Railroad Passenger and Baggage Cars

Pullman 1924 New York Central
Pullman 1924
New York Central 'Dover Strait'
Description:6Brm Buffet Lounge

Equipment Information

New York Central “Dover Strait” is an all-steel heavyweight sleeping/buffet/lounge car. It has a large lounge area, a buffet and kitchen for serving light refreshments, and six double bedrooms, which were private rooms for two people that included a bathroom. When new, it bore the name “Stryker” and was a combination baggage-buffet-lounge-barbershop car. Pullman rebuilt the car in 1934 to generally the condition it is in today and renamed it “Dover Strait” at that time. Both before and after rebuilding, the car usually served the Chicago to New York route north of Lake Erie via Buffalo and Detroit.

In 1948, Pullman sold “Dover Strait” to the New York Central, which then painted it into two-tone grey in the early 1950s. Later, in 1958, Pullman purchased the car back from the NYC. Pullman sold the car in 1960 to the Elgin Joliet & Eastern Railroad, which put it into work service as their car 8766. The EJ&E finally retired the car in 1984.

FUN FACT: The color scheme that the “Dover Strait” wears was made famous by the New York Central’s premier train between New York and Chicago, the 20th Century Limited.
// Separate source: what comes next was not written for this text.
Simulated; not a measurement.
{"formula": "Ca5Ga6O14", "space_group": "Cmc2_1", "property": "electronic permittivity and Born charges", "method": {"name": "HSE06 perturbation theory, with the ions held, on the structure from r²SCAN", "program": "dft", "known_error": "In our tests of HSE06 on 19 crystals without moments, the electronic permittivity was typically 2% from the measured one, and at worst 35% too low."}, "notes": ["Those differ slightly, which adds to the error of any difference between the runs, and can by itself fail a check.", "The indices and the reflectance, at normal incidence, hold well below the gap and above the vibrations, and the polarisability is by Clausius and Mossotti's relation. A single permittivity is a mean over directions, and the single index and the reflectance follow from the mean electronic permittivity. The principal indices are listed lowest first, and the birefringence is their spread.", "Tensors have x along a and y in the plane of a and b, and a Born tensor is that of the atom at its site's listed position, with a row for each direction of the field. An element's sites are numbered in the structure's order.", "The structure's stability wasn't tested in HSE06.", "The remaining notes are on the crystal's structure and ground state.", "The gap in r²SCAN is typically 20 to 30% too narrow, by our tests."], "caution": "Some of these results are doubtful; see the notes after them.", "structure": {"cell": {"a": 11.49, "b": 11.269, "c": 10.473}, "sites": [["Ca", "4a", 0, 0.0268, 0], ["Ca", "8b", 0.1427, 0.316, 0.0452], ["Ca", "8b", 0.1586, 0.3999, 0.4974], ["Ga", "4a", 0, 0.1997, 0.3049], ["Ga", "4a", 0, 0.4997, 0.2799], ["Ga", "8b", 0.1437, 0.1453, 0.7371], ["Ga", "8b", 0.244, 0.097, 0.2687], ["O", "4a", 0, 0.1129, 0.6723], ["O", "4a", 0, 0.2005, 0.1314], ["O", "4a", 0, 0.3534, 0.3672], ["O", "4a", 0, 0.4884, 0.1082], ["O", "8b", 0.1253, 0.1245, 0.3794], ["O", "8b", 0.1263, 0.4342, 0.8665], ["O", "8b", 0.1608, 0.1494, 0.9096], ["O", "8b", 0.2138, 0.2781, 0.6626], ["O", "8b", 0.2346, 0.028, 0.654]], "relaxed_in": "r²SCAN", "starting_structure": "a calculated one from the Materials Project"}, "values": {"electronic_permittivity": 3.08, "refractive_index": 1.75, "principal_refractive_indices": [1.752, 1.754, 1.756], "birefringence": 0.004, "reflectance_below_the_gap": 0.075, "electronic_polarisability_Å3_per_formula_unit": 33.1, "electronic_permittivity_tensor": [[3.08, 0, 0], [0, 3.07, 0], [0, 0, 3.07]], "born_charges_e": [{"site": "Ca1", "mean": 2.42, "tensor": [[2.28, 0, 0], [0, 2.47, 0.04], [0, 0.08, 2.5]]}, {"site": "Ca2", "mean": 2.37, "tensor": [[2.16, 0.01, -0.04], [-0.01, 2.52, -0.06], [-0.08, 0.03, 2.42]]}, {"site": "Ca3", "mean": 2.39, "tensor": [[2.43, -0.19, 0.17], [-0.21, 2.16, -0.01], [0.11, 0.03, 2.58]]}, {"site": "Ga1", "mean": 2.6, "tensor": [[2.71, 0, 0], [0, 2.73, -0.06], [0, 0.03, 2.34]]}, {"site": "Ga2", "mean": 2.64, "tensor": [[2.88, 0, 0], [0, 2.41, 0.03], [0, 0.08, 2.62]]}, {"site": "Ga3", "mean": 2.66, "tensor": [[2.73, 0.2, 0.04], [0.12, 2.75, 0.02], [-0.04, 0.01, 2.48]]}, {"site": "Ga4", "mean": 2.62, "tensor": [[2.73, -0.01, -0.05], [-0.12, 2.81, -0.02], [0.04, -0.06, 2.33]]}, {"site": "O1", "mean": -1.93, "tensor": [[-2.65, 0, 0], [0, -1.46, -0.22], [0, -0.25, -1.67]]}, {"site": "O2", "mean": -1.98, "tensor": [[-1.85, 0, 0], [0, -1.87, 0.05], [0, 0.06, -2.23]]}, {"site": "O3", "mean": -2.03, "tensor": [[-1.71, 0, 0], [0, -2.6, -0.06], [0, -0.17, -1.77]]}, {"site": "O4", "mean": -1.93, "tensor": [[-1.97, 0, 0], [0, -1.69, 0.05], [0, 0.02, -2.13]]}, {"site": "O5", "mean": -1.89, "tensor": [[-2.37, 0.28, 0.1], [0.29, -1.72, 0.09], [0.08, 0.11, -1.59]]}, {"site": "O6", "mean": -2.02, "tensor": [[-2.27, 0.36, -0.04], [0.43, -1.78, 0.15], [0.07, 0.04, -2.02]]}, {"site": "O7", "mean": -1.98, "tensor": [[-1.84, -0.04, -0.07], [-0.02, -1.83, -0.14], [-0.09, -0.18, -2.28]]}, {"site": "O8", "mean": -2.03, "tensor": [[-1.62, -0.23, 0.1], [-0.23, -2.56, 0.03], [0.13, 0.04, -1.92]]}, {"site": "O9", "mean": -2.0, "tensor": [[-1.8, 0.33, 0.28], [0.26, -2.35, 0.05], [0.27, 0.04, -1.85]]}]}, "ground_state": {"method": "r²SCAN", "program": "dft", "energy_above_hull_meV_per_atom": 2, "magnetic_order": "none"}, "notes_on_the_results": {"notes": ["The field's k-mesh was a little too coarse. So HSE06's response is corrected by two thirds of the change that r²SCAN shows from that mesh to a converged one, since HSE06's electronic permittivity changed by about that share in our tests. Uncorrected, the mean electronic permittivity is 3.06."]}, "run_times": {"this_property": ["HSE06 single point (50 atoms, 4 k-points): 36 s on 16 vCPUs (AMD EPYC).", "HSE06 DFPT permittivity and Born charges with their ground state (50 atoms, 4 k-points): 36 min on 16 vCPUs (AMD EPYC).", "r²SCAN DFPT permittivity and Born charges with their ground state (50 atoms, 4 k-points): 3.7 min on 16 vCPUs (AMD EPYC).", "r²SCAN DFPT permittivity and Born charges with their ground state (50 atoms, 16 k-points, further k-points of its own for the field's response): 72 s on 16 vCPUs (AMD EPYC).", "Together these used 11 vCPU-hours."]}}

When this luxurious train was inaugurated in 1902, a red carpet was laid down on the platform for boarding passengers – and the phrase “red-carpet treatment” to denote premium service was born. Read more about famous passenger trains below.

New York Central “Dover Strait” Details

Builder: Pullman/Pullman-Standard
Year Built: 1924
Seats: 26
Length: 81ft 7in
Width: 10ft 5in
Height: 14ft 8in
Weight: ??? lbs
Brakes: UC
Trucks: 242A 6 Wheel
Description: 6 Bedroom Buffet Lounge Dover Strait
Arrived: 1984
Condition: Complete / restored / operational

New York Central “Dover Strait” Ownership History

1924-1934 – Pullman “Stryker”
1934-1948 – Pullman “Dover Strait”
1948-1958 – New York Central “Dover Strait”
1958-1960 – Pullman “Dover Strait”
1960-1984 – Elgin Joliet & Eastern #8766
1984-present – Illinois Railway Museum, Union, Illinois

Photo gallery

Famous Passenger Trains

One of hundreds of Pullman-owned sleeping cars that roamed the rails of the United States in the early 20th century, the “Dover Strait” spent most of its career running over the New York Central, or NYC. On the NYC, the car was part of the railroad’s so-called “great steel fleet” of passenger cars. It was likely a regular on one of the most famous trains in railroad history: the 20th Century Limited.
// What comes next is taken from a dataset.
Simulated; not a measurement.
{"formula": "Tl3NdTm2Se6", "space_group": "C2/m", "property": "relaxed structure and formation energy", "method": {"name": "r²SCAN+rVV10", "program": "our DFT code"}, "notes": ["A learned potential took the relaxation's first steps, and DFT finished it. No distortion of lower symmetry was looked for, except any that an order of spins or orbitals brings, so the crystal may be unstable against one.", "The values with spin–orbit coupling rest on a further run, with no atom moved. All the others leave it out. In our tests on six compounds, our DFT code and VASP differed by 0.01 eV per atom on average in the coupling's effect on the formation energy.", "The hull is built from a list of measured and predicted phases of these elements, in the same method. Most of those were relaxed by a learned potential and then loosely by DFT, which in a few left the potential's cell as it was.", "A label such as Tl1 counts that element's sites, in the structure's order.", "The formation energy is relative to hcp Tl, double hcp Nd, hcp Tm (taken without spin, though weak 5d moments would lower that metal by about 25 meV per atom in r²SCAN with 4f frozen) and trigonal Se.", "Our list of phases has no other structure of this formula, so none was compared.", "Nd and Tm are calculated as trivalent, with their 4f electrons held in the core, so those moments and levels are left out. Their PAW files are pslibrary's, regenerated with an added f projector that was set by agreement with VASP.", "Holding 4f in the core leaves false steps in formation energy from one lanthanide to the next. The energy above the hull mostly cancels these steps. A frozen 4f shell overstates the lanthanides' contraction. In our r²SCAN tests against measured cells, insulators' volumes were typically 2% too large with Pr or Nd and 1 to 2% too small with Dy to Tm, against 0.5% too large with Y, La or Lu. Tm's empty 4f level may really lie below the conduction band, and narrow the gap.", "The gap in r²SCAN+rVV10 is typically 20 to 30% too narrow, by our tests.", "Its values with spin–orbit coupling are our DFT code's without it, plus the changes that VASP finds in r²SCAN, since our DFT code can't add it with our PAW files that hold 4f electrons in the core."], "values": {"formation_energy_eV_per_atom": -1.589, "energy_above_hull_meV_per_atom": 4, "band_gap_eV": 1.42, "gap_is_direct": false, "least_direct_gap_eV": 1.75, "density_g_per_cm3": 7.6, "volume_Å3_per_atom": 28.57, "magnetic_order_without_4f_moments": "none", "formation_energy_with_spin_orbit_eV_per_atom": -1.555, "band_gap_with_spin_orbit_eV": 1.34, "least_direct_gap_with_spin_orbit_eV": 1.58, "dimensions_of_bonding": 3, "is_polar": false, "nearest_neighbours_Å": {"Tm–Se": 2.83, "Nd–Se": 2.94, "Tl–Se": 3.24}, "neighbours": {"Tl1": "6 Se (2 at 3.24 and 4 at 3.32 Å) [TlSe₆ octahedron, angles 77 to 103°]", "Tl2": "6 Se (2 at 3.25, 2 at 3.31 and 2 at 3.32 Å) [TlSe₆ octahedron, angles 77 to 104°]", "Nd": "6 Se (2 at 2.94 and 4 at 2.95 Å) [NdSe₆ octahedron, angles 86 to 94°]", "Tm": "6 Se (2 at 2.83 and 4 at 2.84 Å) [TmSe₆ octahedron, angles 86 to 92°]", "Se1": "2 Tm at 2.83 Å, 1 Nd at 2.94 Å and 3 Tl (1 at 3.24 and 2 at 3.31 Å)", "Se2": "2 Tm at 2.84 Å, 1 Nd at 2.95 Å and 3 Tl (1 at 3.25 and 2 at 3.32 Å)"}, "lowest_mixture_of_other_formulas": [{"formula": "TlTmSe2", "space_group": "R-3m", "share_of_atoms": 0.667, "formation_energy_eV_per_atom": -1.597, "structure_is_from": "the Materials Project"}, {"formula": "TlNdSe2", "space_group": "R-3m", "share_of_atoms": 0.333, "formation_energy_eV_per_atom": -1.585, "structure_is_from": "the Materials Project"}], "energy_above_that_mixture_meV_per_atom": 4}, "structure": {"cell": {"a": 7.179, "b": 12.425, "c": 8.051, "beta": 107.28}, "sites": [["Tl", "2a", 0, 0, 0], ["Tl", "4g", 0, 0.3367, 0], ["Nd", "2d", 0, 0.5, 0.5], ["Tm", "4h", 0, 0.167, 0.5], ["Se", "4i", 0.222, 0, 0.7039], ["Se", "8j", 0.2419, 0.3271, 0.7072]], "relaxed_in": "r²SCAN+rVV10", "before_relaxation": {"source": "a calculated one from the Alexandria database", "space_group": "C2/m", "cell": {"a": 7.277, "b": 12.599, "c": 8.141, "beta": 107.33}, "sites": [["Tl", "2a", 0, 0, 0], ["Tl", "4g", 0, 0.3361, 0], ["Nd", "2d", 0, 0.5, 0.5], ["Tm", "4h", 0, 0.1669, 0.5], ["Se", "4i", 0.2226, 0, 0.7026], ["Se", "8j", 0.2409, 0.3275, 0.7052]]}}, "notes_on_the_results": {"notes": ["Through its 6 Se, each Tl shares edges with 6 Tl, 2 Nd and 4 Tm, and corners with 2 Nd and 4 Tm. Through its 6 Se, Nd shares edges with 6 Tl and 6 Tm, and corners with 6 Tl. Through its 6 Se, Tm shares edges with 6 Tl, 3 Nd and 3 Tm, and corners with 6 Tl.", "No moments survive from a start with parallel spins.", "The band gap is indirect, from the zone-boundary point k = (0, 0, 0.5) to a point near k = (0.55, 0.34, −0.45). The least direct gap lies at the zone-boundary point k = (0, 0, 0.5). Here k is in the reciprocal axes of the conventional cell.", "In VASP's r²SCAN, the gap with spin–orbit coupling is 1.39 eV, against 1.46 eV without it."], "on_the_method": {"known_error": "On compounds with a large volume per atom in our tests, it missed measured formation enthalpies by 0.06 eV per atom and volumes by 1.7% on average. Its competing phases and elements may have used any of our builds. Put on one zero, their energies agreed within 0.13 meV per atom in nine of ten, but about one magnetic run in fifty ended in another state."}}, "run_times": {"relaxation_and_ground_state": ["The learned potential PET-OMat, first guess at the structure, which DFT may not use (12 atoms): 8 s on 4 vCPUs (Intel Xeon).", "Our DFT code, r²SCAN+rVV10 single point (12 atoms, 24 k-points, spin-polarised): 34 s on 4 vCPUs (Intel Xeon).", "Our DFT code, r²SCAN+rVV10 relaxation, 2 runs (12 atoms): 10 s (108 k-points, 3 steps) and 24 s (24 k-points, 6 steps) on 16 vCPUs.", "Our DFT code, r²SCAN+rVV10 single point with band energies, 4 runs (12 atoms, 30 k-points): from 4 s (bands at 27 k-points) to 17 s (bands at 77 k-points) on 16 vCPUs, summing to 41 s."]}}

By the mid-1900s, it was considered essential for a long-distance passenger train service to have a name. These names generally bore an association with the railroad’s history or traditions, the cities or regions it went through, or some characteristic of the service itself. The Broadway Limited on the Pennsylvania Railroad honored the “broad way” of the railroad’s four-track main line. The Hiawatha on the Milwaukee Road was named after the poem by Longfellow, which was set in Minnesota. The fabled City of New Orleans on the Illinois Central ran to that city from the railroad’s hometown of Chicago. The Ann Rutledge on the Chicago & Alton was an unusual one, named for Abraham Lincoln’s first love.
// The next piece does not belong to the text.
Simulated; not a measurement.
{"formula": "Rb2Hg(CN)4", "space_group": "Fd-3m", "property": "relaxed structure and formation energy", "method": {"name": "r²SCAN+rVV10", "program": "dft"}, "notes": ["A learned potential took the relaxation's first steps, and DFT finished it. No distortion of lower symmetry was looked for, except any that an order of spins or orbitals brings, so the crystal may be unstable against one.", "The values with spin–orbit coupling rest on a further run, with no atom moved. All the others leave it out.", "The hull is built from a list of measured and predicted phases of these elements, in the same method. Most of those were relaxed by a learned potential and then loosely by DFT, which in a few left the potential's cell as it was.", "The gap in r²SCAN+rVV10 is typically 20 to 30% too narrow, by our tests."], "values": {"formation_energy_eV_per_atom": 0.0, "energy_above_hull_meV_per_atom": 289, "cohesive_energy_eV_per_atom": 4.77, "band_gap_eV": 6.34, "gap_is_direct": false, "least_direct_gap_eV": 6.39, "density_g_per_cm3": 2.81, "volume_Å3_per_atom": 25.59, "magnetic_order": "none", "formation_energy_with_spin_orbit_eV_per_atom": -0.009, "band_gap_with_spin_orbit_eV": 6.31, "least_direct_gap_with_spin_orbit_eV": 6.35, "dimensions_of_bonding": 3, "is_polar": false, "nearest_neighbours_Å": {"C–N": 1.16, "Hg–C": 2.19, "Rb–N": 3.01}, "neighbours": {"Rb": "6 N at 3.01 Å [RbN₆ octahedron, angles 78 to 102°]", "Hg": "4 C at 2.19 Å [HgC₄ tetrahedron]", "C": "1 N at 1.16 Å and 1 Hg at 2.19 Å (N–C–Hg 180°)", "N": "1 C at 1.16 Å and 3 Rb at 3.01 Å"}, "lowest_mixture_of_other_formulas": [{"formula": "RbC2N3", "space_group": "P2_1/c", "share_of_atoms": 0.545, "formation_energy_eV_per_atom": -0.279, "structure_is_from": "the Materials Project"}, {"formula": "Rb2CN2", "space_group": "C2/m", "share_of_atoms": 0.227, "formation_energy_eV_per_atom": -0.605, "structure_is_from": "the Materials Project"}, {"formula": "C", "share_of_atoms": 0.136}, {"formula": "Hg", "share_of_atoms": 0.091}], "energy_above_that_mixture_meV_per_atom": 289}, "measured": ["Measured on Rb2Hg(CN)4 (α, R-3c): density 2.881 g/cm³.", "Measured on Rb2HgC4N4 (R-3c): volume 24.89 Å³/atom (diffraction)."], "structure": {"origin_choice": 2, "cell": {"a": 13.108}, "sites": [["Rb", "16c", 0, 0, 0], ["Hg", "8b", 0.375, 0.375, 0.375], ["C", "32e", 0.2785, 0.2785, 0.2785], ["N", "32e", 0.2274, 0.2274, 0.2274]], "relaxed_in": "r²SCAN+rVV10", "before_relaxation": {"source": "a calculated one from the Materials Cloud three-dimensional crystals database, as copied in the data set Massive Atomic Diversity", "space_group": "Fd-3m", "origin_choice": 2, "cell": {"a": 13.114}, "sites": [["Rb", "16c", 0, 0, 0], ["Hg", "8b", 0.375, 0.375, 0.375], ["C", "32e", 0.2798, 0.2798, 0.2798], ["N", "32e", 0.2283, 0.2283, 0.2283]]}}, "notes_on_the_results": {"notes": ["The formation energy is relative to bcc Rb, solid Hg, graphite and N₂ molecules.", "Another structure of this formula, one from the Materials Project in space group R-3c, lies 5 meV per atom below the crystal. That structure has a formation energy of −0.005 eV per atom and 23.0 Å³ per atom, and is listed with 44 atoms in its primitive cell. On its own mesh of k-points, that structure's gap is 6.0 eV in r²SCAN+rVV10. The Materials Project or the COD lists a sample in that space group.", "No moments survive from a start with parallel spins.", "The band gap is indirect, from X to Γ. The least direct gap lies at X."], "on_the_method": {"known_error": "On compounds with a large volume per atom in our tests, it missed measured formation enthalpies by 0.06 eV per atom and volumes by 1.7% on average. Its competing phases and elements may have used any of our builds. Put on one zero, their energies agreed within 0.13 meV per atom in nine of ten, but about one magnetic run in fifty ended in another state."}}, "run_times": {"relaxation_and_ground_state": ["The learned potential PET-MAD, first guess at the structure, which DFT may not use (22 atoms): 10 s on 4 vCPUs (Intel Xeon).", "r²SCAN+rVV10 single point, 3 runs (22 atoms): from 8 s (4×4×4 k-mesh) to 13 s (16 k-points, spin-polarised) on 4 vCPUs (AMD EPYC), summing to 29 s.", "r²SCAN+rVV10 relaxation (22 atoms, 16 k-points, 5 steps): 15 s on 4 vCPUs (AMD EPYC).", "r²SCAN+rVV10 single point with band energies, 3 runs (22 atoms, 16 k-points): from 7 s (bands at 22 k-points) to 10 s (bands at 18 k-points) on 16 vCPUs (AMD EPYC), summing to 24 s.", "r²SCAN+rVV10+SOC single point with band energies (22 atoms, 16 k-points, bands at 9 k-points): 14 s on 16 vCPUs (AMD EPYC).", "Together these used 14 vCPU-minutes."]}}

The railroads were very proud of the service provided on their named trains. Each train had its own traditions and claim to fame. The 20th Century Limited, on which the “Dover Strait” ran, saw the first use of a red carpet for VIPs. The California Zephyr on the Burlington was known for its glass-ceiling dome cars. The North Coast Limited on the Northern Pacific was famous for, of all things, the giant baked potatoes served in the diner.

When Amtrak took over most remaining passenger service in the U.S. in 1971 some of the names, like Hiawatha and Empire Builder, remained in use. But pride remained in these diminished yet still evocative names. The Santa Fe Railroad stopped Amtrak from using the name of its famous Super Chief; it didn’t consider Amtrak’s service worthy of the name and the reputation.